Go ahead and put a kettle of tea on before you start baking.
As I write this, it is not quite spring here in Appalachia. Snow is spitting down and the cold winds keep mom huddled by her fireplace. Sophie is hunkered down in the dog house with half a dozen cats.
The ‘tween seasons makes me restless. I long for killed salad with green onions. But that is weeks away. The here and now is cold and overcast. Light rabbit food can wait. Savory and hearty are still welcome words in the big red barn kitchen.
Not quite a fluffy soft biscuit, the addition of sage and cornmeal gives these morsels a rustic character. But this is not cornbread, the texture is much smoother. What does it matter? When you add a little bacon dripping to the cast iron skillet, this is one savory bread that fits into this fickle time between winter and spring just fine. Not heavy, but with substance. Not ethereally light, the sage and corn keep this recipe earthy and humble.
I thought it would be really pretty to add fresh sage leaves to the top of the bread. You know how they do in the glossy magazines that have food stylists standing around with tweezers and crumb police?
I was disappointed when the sage leaves curled up and dried out in the oven. But that is ok.

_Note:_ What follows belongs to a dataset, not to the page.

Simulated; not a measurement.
{"formula": "C15H16N2O2", "space_group": "P-1", "property": "spin–orbit splittings at the band edges", "method": {"name": "r²SCAN with spin–orbit coupling", "program": "dft", "known_error": "In our tests on 11 semiconductors with no atom heavier than tellurium, r²SCAN's split-off energies were typically 5% under the measured ones (in Carrier and Wei, arXiv:cond-mat/0403409), while its gaps are usually too narrow, and its spin splittings have had only one test against measurement (Sakano et al., arXiv:1205.3005)."}, "notes": ["The bands, and so the gap, were made self-consistent with spin–orbit coupling, with no atom moved.", "The crystal has an inversion, which with time reversal keeps every level twofold, so no band's spins are split.", "Coordinates of k are in the reciprocal axes of the conventional cell.", "The remaining notes are on the crystal's structure and ground state.", "In a crystal of molecules, the gap in r²SCAN+rVV10 was typically 35 to 45% narrower than by G₀W₀ in our tests."], "structure": {"cell": {"a": 8.503, "b": 8.923, "c": 9.106, "alpha": 75.14, "beta": 87.86, "gamma": 72.88}, "sites": [["C", "2i", -0.0002, 0.3842, 0.2702], ["C", "2i", 0.0116, 0.2534, 0.0714], ["C", "2i", 0.0678, 0.7004, 0.8017], ["C", "2i", 0.1458, 0.2103, 0.6604], ["C", "2i", 0.1548, 0.2879, 0.0249], ["C", "2i", 0.1657, 0.0648, 0.7705], ["C", "2i", 0.2215, 0.3742, 0.1032], ["C", "2i", 0.2814, 0.8731, 0.4576], ["C", "2i", 0.2817, 0.2637, 0.613], ["C", "2i", 0.3216, 0.9741, 0.8349], ["C", "2i", 0.3616, 0.6693, 0.2941], ["C", "2i", 0.3971, 0.7211, 0.5517], ["C", "2i", 0.4164, 0.7689, 0.3813], ["C", "2i", 0.4392, 0.1726, 0.6744], ["C", "2i", 0.4573, 0.0283, 0.7867], ["H", "2i", 0.0421, 0.808, 0.9925], ["H", "2i", 0.0551, 0.5716, 0.6341], ["H", "2i", 0.023, 0.2808, 0.6139], ["H", "2i", 0.0587, 0.0241, 0.8054], ["H", "2i", 0.1797, 0.7287, 0.7623], ["H", "2i", 0.1564, 0.8742, 0.4372], ["H", "2i", 0.1849, 0.4965, 0.2732], ["H", "2i", 0.2176, 0.2543, 0.9273], ["H", "2i", 0.268, 0.377, 0.5272], ["H", "2i", 0.2971, 0.9872, 0.4649], ["H", "2i", 0.3385, 0.8619, 0.9231], ["H", "2i", 0.3535, 0.6163, 0.5947], ["H", "2i", 0.391, 0.4945, 0.1115], ["H", "2i", 0.417, 0.383, 0.9717], ["H", "2i", 0.4209, 0.042, 0.1635], ["H", "2i", 0.49, 0.733, 0.6225], ["O", "2i", 0.2436, 0.6144, 0.346], ["O", "2i", 0.4354, 0.6454, 0.1759], ["N", "2i", 0.1399, 0.4205, 0.2226], ["N", "2i", 0.3597, 0.4122, 0.0651]], "relaxed_in": "r²SCAN+rVV10", "starting_structure": "a measured one from the Crystallography Open Database"}, "values": {"r²SCAN_gap_without_the_coupling_eV": 3.16, "r²SCAN_gap_with_the_coupling_eV": 3.16, "valence_top_at": "near k = (0.5, 0.08, −0.42)", "conduction_bottom_at": "near k = (0.5, 0.08, −0.42)", "valence_spin_splitting_meV": 0, "valence_spin_splitting_coefficient_α_eV_Å": 0, "conduction_spin_splitting_meV": 0, "conduction_spin_splitting_coefficient_α_eV_Å": 0}, "ground_state": {"method": "r²SCAN+rVV10", "program": "dft", "energy_above_hull_meV_per_atom": 168, "magnetic_order": "none"}, "notes_on_the_results": {"notes": ["Without the coupling, neither edge is a threefold level that lies clear of the other bands, so no split-off energy is given."]}, "run_times": {"this_property": ["r²SCAN single point, 2 runs (70 atoms): 9 s (18 k-points) and 50 s (72 k-points) on 16 vCPUs.", "r²SCAN single point with band energies, 2 runs (70 atoms, 18 k-points): 9 s (bands at 33 k-points) and 17 s (bands at 78 k-points) on 16 vCPUs (AMD EPYC).", "r²SCAN+SOC single point with band energies (70 atoms, 18 k-points, with a search for the band edges over many further k-points): 17 s on 16 vCPUs (AMD EPYC).", "Together these used 27 vCPU-minutes."]}}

I just crushed the leaves on the top of the biscuit scones and while not as dramatic a photo it is assuredly much more palatable than biting into a whole leaf of sage!
Originally, I envisioned this recipe as an accompaniment to an eggs and sausage breakfast; with the sage from the sausage magnifying the biscuit scone’s seasoning. But I have made them a couple times now, and I like them as an afternoon snack with tea. I like them for Sunday supper with roasted chicken. I would probably like them as a midnight snack, slathered in tomato jam but they never seem to last that long. When I go looking they are gone!
This recipe is a simple one, not fussy or precious. Kind of like the whisperings of Spring as she covertly makes her way into the mountains of Appalachia. Take a bite and ponder the possibilities.
Cornbread and Sage Biscuit Scones
Inspired by several sources in honor of today which is sage planting day
Bread Recipe, Scones, Savory Side, Cast Iron Cooking
- 4 – 5 tablespoons bacon drippings
- 1 1/3 cup of all-purpose flour, unbleached
- 2/3 cup white cornmeal
- 2 teaspoons of baking powder
- ½ teaspoon baking soda
- 1 teaspoon salt
- 1 teaspoon ground sage
- 6 tablespoons unsalted butter, softened
- ¾ cup of buttermilk
- 1 teaspoon sorghum (optional but magnifies the corn flavor)
- Fresh sage leaves for garnish, optional
1. Preheat oven to 450°.
2. Add bacon drippings to cast iron skillet.
3. Whisk dry ingredients together in a medium bowl.
4. With a pastry cutter, work in the butter until the mixture is like coarse cornmeal. Add buttermilk and sorghum, barely mix just to moisten. Leave rest for five minutes.
5. Put skillet in the oven while the mixture rests.
6. Spread three or for tablespoons of cornmeal on parchment paper where you will be patting out dough.
7. Gently shape dough into a ball, pat out into a rectangle on parchment paper. Remove and flip, so both sides get a little bit of the cornmeal crunchies.
8. Pat into a rectangle about a half inch thick. Fold the dough over itself, two or three folds getting it back into a mass.
9. Pat it out in a circle, about ½” thick, and about 8 ½ “round. This is not rocket science, do not overwork dough.
10. Cut circle into 8 pieces. I add a sage leaf to each slice or not…LOL.
11. With a potholder to protect your hands, pull skillet from oven, place on a heatproof surface and carefully place each slice in pan.
12. Return to oven. Cook 12 -15 minutes until biscuit scones are browned.
Notes and Observations:
These scones keep well for a couple of days wrapped in aluminum foil at room temperature. I prefer cormeal sage biscuit scones hot when served with a meal, but they are just fine with tea at room temperature.